BUENOS AIRES (Oct. 25)
It took the directors of the new documentary “Legacy” nearly 10 years to complete the film, and by the time they had, many of the 200 aging “Jewish gauchos” interviewed had died. Perhaps that contributed to the emotional atmosphere permeating the theater here on the evening of Oct. 14, when the film had its commercial release.
The 72-minute “Legacy” — produced by the International Raoul Wallenberg Foundation and based on a concept by the group’s co-founder, Baruch Tenembaum — tells the story of 820 Jews who escaped the pogroms of czarist Russia in 1889 and landed in Argentina aboard the steamship Wesser.
The film received an extended ovation and screening and hugs were exchanged in the audience, where comments in Yiddish could be heard.
Vivian Imar — who directed the picture along with Marcelo Trotta — said she was moved most deeply while making and watching the film when she heard Yiddish being spoken.
“I am interested in the film work that has to do with memory,” she told JTA. “During the process, I felt close to my grandparent’s history — three of them came from Russia to Buenos Aires. Hearing the Yiddish meant so much to me.”
Today Imar, who is Jewish, boosts her 90-year-old grandmother’s spirits by singing her Yiddish songs like “Arum den fair” and “Oifn pripetchik.”
Upon arriving in Argentina, these Russian immigrant Jews, who later became know by some as “Jewish Gauchos,” settled in Entre Rios, Santa Fe and Buenos Aires, where they founded colonies with the aid of European Jewish philanthropist Baron Hirsch.
Deep religious values, an intense cultural life and a strong focus on educating their children suffused the immigrants’ daily struggle to tame the inhospitable brushwood.
Though it tells a serious story, the film is funny at times and the camera often comes to rest on the gauchos’ wrinkled faces, lined with stories of courage.
Renowned artists and intellectuals such as the Argentine Yiddish actress Shifra Lerer performed at the colonies’ communal centers, and the cooperative farms they built became models of that mode of living in Argentina.
At the film’s opening, Imar’s father, Israel, a 69-year-old lawyer, couldn’t hide his pride.
“I feel so emotional,” he said. “My father gave me the torch of being Jewish.
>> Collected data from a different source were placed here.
ZrTiCoSi₂(100) surface (I-4m2), thickness t = 3.8 Å; r2SCAN meta-GGA (remark: doubtful: it includes the strain energy of another functional's geometry); surface energy σ: 1.81 J/m^2
Janus SnSSe (P3m1), sheet, 1 layer; rev-vdW-DF2 (remark: doubtful); electron affinity: 5.63 eV
CsRbFCl (P4mm), neutral point defect V_Cl, 32-atom supercell; DFT-LDA (remark: doubtful); total spin magnetic moment of the cell: 0.000 μ_B; maximum local spin moment: 0.000 μ_B
Tl₃SbS₃ (R3m), point defect P_S, 1/12 substitution; DFT (PBEsol) (remark: doubtful: the moment doesn't fit the electron count, so bands are partly filled on this k-mesh); total spin magnetic moment of the cell: 0.826 μ_B; maximum local spin moment: 0.221 μ_B
Pd (Fm-3m), point defect Au_Pd, 1/27 substitution; DFT (PBE); substitution energy: -0.17 eV
TaWN₂(100) surface (Imm2), thickness t = 7.2 Å; optB88-vdW; work function Φ: 4.82 eV
TiCl4 (C2/c); DFT-LDA (remark: doubtful); directionally averaged hole effective mass (harmonic mean): 1.087 m₀
AuAg₉In₂ (P4/mmm), point defect Pt_Ag (site 3 of 4), dopant: Pt, 5.56%; DFT (PBEsol) (remark: doubtful); D(E) averaged from about 0.4 eV below to about 0.4 eV above E_F: 0.277 states/eV per atom
CaMnSi (P4/nmm), (100) surface, 7.8 Å film; DFT (PBEsol); calculated band gap: 0.00 eV
orthorhombic AgF₂, 2D sheet, layer count 4; r2SCAN+D3(BJ); work function Φ: 6.98 eV
Ta2NbC3 (P-3m1), V substituting for Nb, 1 in 4; r2SCAN meta-GGA; substitution energy: 0.53 eV
In₄AlAs₅ (R3m); PBEsol+D3(BJ) (remark: doubtful: it includes the strain energy of another functional's geometry); E_form: -0.19 eV/atom
Al3Ag (Pm-3m), (111) surface, 9.4 Å film; DFT (PBE) (remark: doubtful); D(E) averaged from about 0.2 eV below to about 0.2 eV above E_F: 0.355 states/eV per atom
Co₂NiSi₆(100) surface (Immm), thickness t = 7.5 Å; DFT (PBEsol); work function Φ: 5.08 eV
Ta2PdS6 (C2/m), neutral Pd-on-Ta antisite, 27-atom cell, from the pure elements; DFT-LDA (remark: doubtful: it includes the strain energy of another functional's geometry); formation energy E_f: 4.41 eV
Bi₂Sb₂Se₃Te₃(010) surface (Cm), thickness t = 4.2 Å; HSE06@PBE; calculated E_g (direct): 2.378 eV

I have passed it on to my children, and I can clearly see they have received it.”
In “Legacy,” already shown at several international film festivals, Lerer tells the story in Yiddish of a woman who arrived in the colonies on the Wesser when she was just 10 years old.
By film’s end, the audience has been introduced to five generations of her descendants as they visit the colonies to mark Yom Kippur.
For some in the audience, the film’s use of Yiddish meant a trip back to their childhoods, surrounded by grandparents telling shtetl tales, complaining because they couldn’t “shlufn,” or sleep, and gossiping about their “mishpuchas,” or families.
Among the crowd at the release were other survivors: people who survived the bombing of the AMIA Jewish community center in 1994 and of the Israeli Embassy here in 1992.
Escorted by bodyguards, Israeli Ambassador Rafael Eldad was reflective as he left the theater
“I think it is important to feel how rich these people were despite their poverty,” he told JTA.
“They had such a deep conviction of their roots, such a stubborn will. They not only have survived. They built ‘kehilot,’ ” or communities, he said, adding that “Today, with so much plenty, we hardly keep in existence.”
Spreading out through the mall after the screening, some among the crowd continued speaking to one another in Yiddish.